Noble Denton, the leading global offshore engineering and marine consulting firm, is funding a three-year research programme at the University of Cambridge, to consider effective modelling for ultra-deepwater mooring and riser developments in the oil and gas industry.

The move by the exploration and production sector towards ever-increasing water depths, often greater than 1,500m, creates significant difficulties for the integrated modelling of the floater, moorings and risers. 

In the case of computational models, the dynamics of the floater, moorings and risers are highly coupled, and complex mathematical equations are required to capture this behaviour, leading to excessive computation times. For physical model tests it is impossible to produce a scale model which accurately captures all aspects of the system, given the restricted water depth of testing tanks.

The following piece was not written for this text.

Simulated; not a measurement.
{"series": "Thermal ALD on CoSi(100) with SiH4 and then H2", "what_changes": "the metal's precursor", "about": "These values are gathered from the members' own records, and the series may have further members that aren't given here. A pair of members is compared in the methods that have both. The methods disagree on it if two put it in opposite orders, each by more than any stated margin, and it's otherwise too close to tell if one is within that margin. Signs are counted likewise. A percentage is null where the mean size is within the margin. Agreement between methods doesn't show that they're right.", "quantities": [{"quantity": "the lowest temperature at which the film grows, limited or not, in K", "methods_and_checks": ["Our own mean-field simulations of thermal ALD on one face of the film, every 25 °C from 50 to 650 °C, with rate constants from plane-wave DFT: rev-vdW-DF2's structures and vibrations, and each functional's single points. Doses are 10 Pa of the precursor for 2 s and 100 Pa of each co-reactant for 10 s. optB88-vdW is close kin to rev-vdW-DF2, and RPBE has no dispersion, which can give a molecule a false barrier to landing. The model has only the film's own surface and buries free carbon only where a quantity says so, so it can miss the decomposition that ends a real window. It assumes that by-products never return, so that an uphill cycle can run, that a dose of Si or B limits itself, and that just one layer of a compound film can react in a cycle, and mixes freely. It also assumes that H and a co-reactant's own species don't crowd the precursor's, though in DFT's layers they do. Many windows rest on that, so a note gives rev-vdW-DF2's value with shared crowding where it differs. Each cycle has its own list of steps, whose choice can change a carbon-bearing precursor's growth hundreds of times, and decide whether there is any. A full layer can jam, since a step's products need their whole size in it, which can give a false lack of 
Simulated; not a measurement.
{"formula": "Y5Sc3Sb8", "space_group": "R-3m", "property": "relaxed structure and formation energy", "method": {"name": "r²SCAN+rVV10", "program": "dft"}, "notes": ["A learned potential took the relaxation's first steps, and DFT finished it. No distortion of lower symmetry was looked for, except any that an order of spins or orbitals brings, so the crystal may be unstable against one.", "The values with spin–orbit coupling rest on a further run, with no atom moved. All the others leave it out.", "The hull is built from a list of measured and predicted phases of these elements, in the same method. Most of those were relaxed by a learned potential and then loosely by DFT, which in a few left the potential's cell as it was.", "In our tests the cohesive energies of 22 transition metals missed by 0.4 eV per atom on average, and a compound carries its elements' errors in proportion.", "The states at the Fermi level are averaged over about 0.1 eV.", "A label such as Y1 counts that element's sites, in the structure's order.", "The formation energy is relative to hcp Y (ferromagnetic in r²SCAN+rVV10, unlike the real metal; the moments lower that metal by about 40 meV per Y atom), hcp Sc (ferromagnetic in r²SCAN+rVV10, unlike the real metal; the moments lower that metal by about 40 meV per Sc atom) and rhombohedral Sb.", "Our list of phases has no other structure of this formula, so none was compared."], "structure": {"cell": {"a": 8.583, "c": 21}, "sites": [["Y", "3a", 0, 0, 0], ["Y", "3b", 0, 0, 0.5], ["Y", "9d", 0.5, 0, 0.5], ["Sc", "9e", 0.5, 0, 0], ["Sb", "6c", 0, 0, 0.2549], ["Sb", "18h", 0.1633, 0.8367, 0.5867]], "relaxed_in": "r²SCAN+rVV10", "before_relaxation": {"source": "a calculated one from the Alexandria database", "space_group": "R-3m", "cell": {"a": 8.621, "c": 21.096}, "sites": [["Y", "3a", 0, 0, 0], ["Y", "3b", 0, 0, 0.5], ["Y", "9d", 0.5, 0, 0.5], ["Sc", "9e", 0.5, 0, 0], ["Sb", "6c", 0, 0, 0.2551], ["Sb", "18h", 0.1633, 0.8367, 0.5867]]}}, "values": {"formation_energy_eV_per_atom": -1.287, "energy_above_hull_meV_per_atom": 14, "cohesive_energy_eV_per_atom": 4.83, "band_gap_eV": 0.0, "states_at_fermi_level_per_eV_per_atom": 0.12, "unenhanced_sommerfeld_coefficient_mJ_per_K2_per_mol_of_atoms": 0.28, "density_g_per_cm3": 5.78, "volume_Å3_per_atom": 27.92, "magnetic_order": "none", "formation_energy_with_spin_orbit_eV_per_atom": -1.289, "band_gap_with_spin_orbit_eV": 0.0, "states_at_fermi_level_with_spin_orbit_per_eV_per_atom": 0.13, "dimensions_of_bonding": 3, "is_polar": false, "nearest_neighbours_Å": {"Sc–Sb": 2.97, "Y–Sb": 3.03}, "neighbours": {"Y1": "6 Sb at 3.03 Å [octahedron]", "Y2": "6 Sb at 3.03 Å [octahedron]", "Y3": "6 Sb at 3.09 Å [octahedron]", "Sc": "6 Sb (4 at 2.97 and 2 at 2.98 Å) [octahedron]", "Sb1": "3 Sc at 2.98 Å and 3 Y at 3.09 Å", "Sb2": "2 Sc at 2.97 Å and 4 Y (2 at 3.03 and 2 at 3.09 Å)"}, "lowest_mixture_of_other_formulas": [{"formula": "YSb", "space_group": "Fm-3m", "share_of_atoms": 0.625, "formation_energy_eV_per_atom": -1.405, "structure_is_from": "the Materials Project"}, {"formula": "ScSb", "space_group": "Fm-3m", "share_of_atoms": 0.375, "formation_energy_eV_per_atom": -1.13, "structure_is_from": "the Materials Project"}], "energy_above_that_mixture_meV_per_atom": 14}, "notes_on_the_results": {"notes": ["No lower state came from starting with parallel spins.", "It has no gap, as the valence and conduction bands overlap, by at least 0.39 eV.", "With spin–orbit coupling it has no gap, as the valence and conduction bands overlap by at least 0.18 eV. Without it there is none, as they overlap by at least 0.39 eV. The two overlaps come from different k-points, so a change in them needn't all be the coupling's."], "on_the_method": {"known_error": "On compounds with a large volume per atom in our tests, it missed measured formation enthalpies by 0.06 eV per atom and volumes by 1.7% on average. Its competing phases and elements may have used any of our builds. Put on one zero, their energies agreed within 0.13 meV per atom in nine of ten, but about one magnetic run in fifty ended in another state."}}, "run_times": {"relaxation_and_ground_state": ["The learned potential PET-MAD, first guess at the structure, which DFT may not use (16 atoms): 14 s on 4 vCPUs (AMD EPYC).", "r²SCAN+rVV10 single point, 2 runs (16 atoms): 20 s (4×4×4 k-mesh, light settings) and 37 s (3×3×3 k-mesh, spin-polarised) on 4 vCPUs (Intel Xeon).", "r²SCAN+rVV10 single point, 4 runs (16 atoms): from 11 s (128 k-points) to 32 s (6×6×6 k-mesh) on 16 vCPUs (Intel Xeon), summing to 69 s.", "r²SCAN+rVV10 relaxation (16 atoms, 50 k-points, 4 steps): 7 s on 16 vCPUs (AMD EPYC).", "r²SCAN+rVV10 single point with band energies, 4 runs (16 atoms, 5×5×5 k-mesh): from 14 s (bands at 30 k-points) to 26 s (bands at 40 k-points) on 16 vCPUs, summing to 76 s.", "r²SCAN+rVV10 single point with density of states (16 atoms, 50 k-points, 400-point k-mesh for the density of states): 23 s on 16 vCPUs (Intel Xeon).", "r²SCAN+rVV10+SOC single point with density of states (16 atoms, 50 k-points, 400-point k-mesh for the density of states): 2.5 min on 16 vCPUs (AMD EPYC).", "r²SCAN+rVV10+SOC single point with band energies (16 atoms, 50 k-points, bands at 11 k-points): 16 s on 16 vCPUs (AMD EPYC).", "Together these used 95 vCPU-minutes."]}}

This research will consider methods of overcoming these difficulties. In the case of computational modelling, the project will consider the development of an efficient truncated model of the mooring lines and risers. BP is providing relevant industry expertise and guidance to the research programme.

With this approach, the dynamics of the upper section of each line will be modelled in detail, terminating in an approximate analytical model which aims to simulate the remainder of the line. 

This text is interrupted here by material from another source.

["N", 0.3823, 0.7051, 0.9632], ["O", 0.6893, 0.8552, 0.6264], ["N", 0.0064, 0.3156, 0.9114], ["N", 0.487, 0.0129, 0.9603], ["Si", 0.5106, 0.1282, 0.6985], ["O", 0.2496, 0.8285, 0.7531], ["Si", 0.9078, 0.0276, 0.8206], ["Si", 0.3953, 0.5844, 0.9424], ["Si", 0.9549, 0.3971, 0.8872], ["O", 0.1698, 0.1539, 0.6868], ["O", 0.3388, 0.1599, 0.6258], ["N", 0.7848, 0.5294, 0.7447], ["Si", 0.2432, 0.2359, 0.8422], ["O", 0.1767, 0.3305, 0.9655], ["Si", 0.4369, 0.135, 0.8143], ["Si", 0.6647, 0.1664, 0.6403], ["N", 0.6392, 0.3284, 0.963], ["Al", 0.0601, 0.9463, 0.8546], ["O", 0.2633, 0.7804, 0.9229], ["O", 0.3388, 0.7984, 0.8709], ["Al", 0.1795, 0.5121, 0.843], ["N", 0.0512, 0.577, 0.7157], ["O", 0.8116, 0.324, 0.7163], ["O", 0.7299, 0.2081, 0.9267], ["Si", 0.1594, 0.995, 0.9514], ["N", 0.2308, 0.5066, 0.6685], ["N", 0.1034, 0.5484, 0.8772], ["Si", 0.308, 0.3077, 0.9507], ["O", 0.033, 0.5011, 0.626], ["N", 0.8392, 0.7058, 0.6341], ["N", 0.2277, 0.6842, 0.8224], ["Si", 0.2008, 0.0193, 0.6937], ["Si", 0.5984, 0.9606, 0.7368], ["O", 0.9562, 0.6148, 0.7926], ["O", 0.6274, 0.7708, 0.8774], ["Si", 0.3462, 0.004, 0.7504], ["Si", 0.914, 0.0626, 0.7586], ["O", 0.9831, 0.998, 0.6258], ["Si", 0.6626, 0.8052, 0.7856], ["N", 0.7929, 0.3162, 0.8704], ["N", 0.8057, 0.5439, 0.6819], ["N", 0.5087, 0.5119, 0.6321], ["Si", 0.3463, 0.0219, 0.6396], ["N", 0.9982, 0.9849, 0.9619], ["O", 0.1628, 0.8579, 0.9662], ["N", 0.0525, 0.3214, 0.7143], ["O", 0.6739, 0.3259, 0.6298], ["N", 0.8634, 0.1444, 0.964], ["Si", 0.803, 0.4716, 0.7798], ["Si", 0.8448, 0.9854, 0.9496], ["Si", 0.915, 0.907, 0.7049], ["Si", 0.8377, 0.8731, 0.6416], ["N", 0.5541, 0.8135, 0.7582], ["O", 0.7725, 0.4674, 0.9136], ["N", 0.4548, 0.482, 0.9596], ["Si", 0.8572, 0.4949, 0.7136], ["Si", 0.3404, 0.4433, 0.6512], ["N", 0.0018, 0.2344, 0.7692], ["Si", 0.9259, 0.2815, 0.7968], ["N", 0.5715, 0.852, 0.706]]}, "structure_after_r2scan": {"lattice_angstrom": [[9.228, 5.328, 0.0], [-9.228, 5.328, 0.0], [0.0, 0.0, 46.312]], "sites_fractional": [["Si", 0.0082, 0.5023, 0.5917], ["Si", 0.1747, 0.8434, 0.5903], ["Si", 0.002, 0.0043, 0.5908], ["Si", 0.1779, 0.3369, 0.5924], ["Si", 0.3345, 0.6719, 0.5905], ["Si", 0.3362, 0.1693, 0.5909], ["Si", 0.5046, 0.5069, 0.5948], ["Si", 0.6698, 0.8381, 0.5909], ["Si", 0.5022, 0.0061, 0.5896], ["Si", 0.6688, 0.3348, 0.5924], ["Si", 0.8394, 0.677, 0.5947], ["Si", 0.834, 0.1693, 0.5909], ["C", 0.1683, 0.672, 0.5774], ["C", 0.3376, 0.0056, 0.5758], ["C", 0.1694, 0.1686, 0.5781], ["C", 0.339, 0.5059, 0.5785], ["C", 0.5031, 0.8375, 0.5783], ["C", 0.504, 0.3389, 0.5795], ["C", 0.6711, 0.6704, 0.5792], ["C", 0.8355, 0.0045, 0.5774], ["C", 0.6705, 0.1724, 0.577], ["C", 0.8374, 0.5049, 0.5813], ["C", 0.0035, 0.8372, 0.5786], ["C", 0.0054, 0.3338, 0.5791], ["Si", 0.1666, 0.6675, 0.5371], ["Si", 0.3339, 0.0009, 0.5363], ["Si", 0.1668, 0.1667, 0.5373], ["Si", 0.3347, 0.5009, 0.5377], ["Si", 0.5005, 0.8337, 0.5372], ["Si", 0.5009, 0.3344, 0.538], ["Si", 0.6673, 0.6666, 0.538], ["Si", 0.8337, 0.0009, 0.537], ["Si", 0.667, 0.1679, 0.5368], ["Si", 0.8337, 0.5013, 0.5383], ["Si", 0.9999,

With regard to physical modelling, two strategies will be considered. Firstly, the use of actuators to replicate the behaviour of the lower sections of the lines, using the type of model developed for the computational work. Secondly, the use of dynamic similitude to develop a passive shallow water line with the same vibrational characteristics as the full line.

The work on physical models will initially be conceptual, although the findings may lead to modelling in collaboration with a testing facility.

RV Ahilan, Noble Denton’s Assurance & Consulting Managing Director, said: “Professor Robin Langley from the University of Cambridge approached us with an opportunity to develop a research project that would be of interest to the energy industry.

“Along with BP, we have developed the outline of a project that has the potential to make fundamental advances in technology, permitting model testing of ultra-deepwater concepts with confidence.”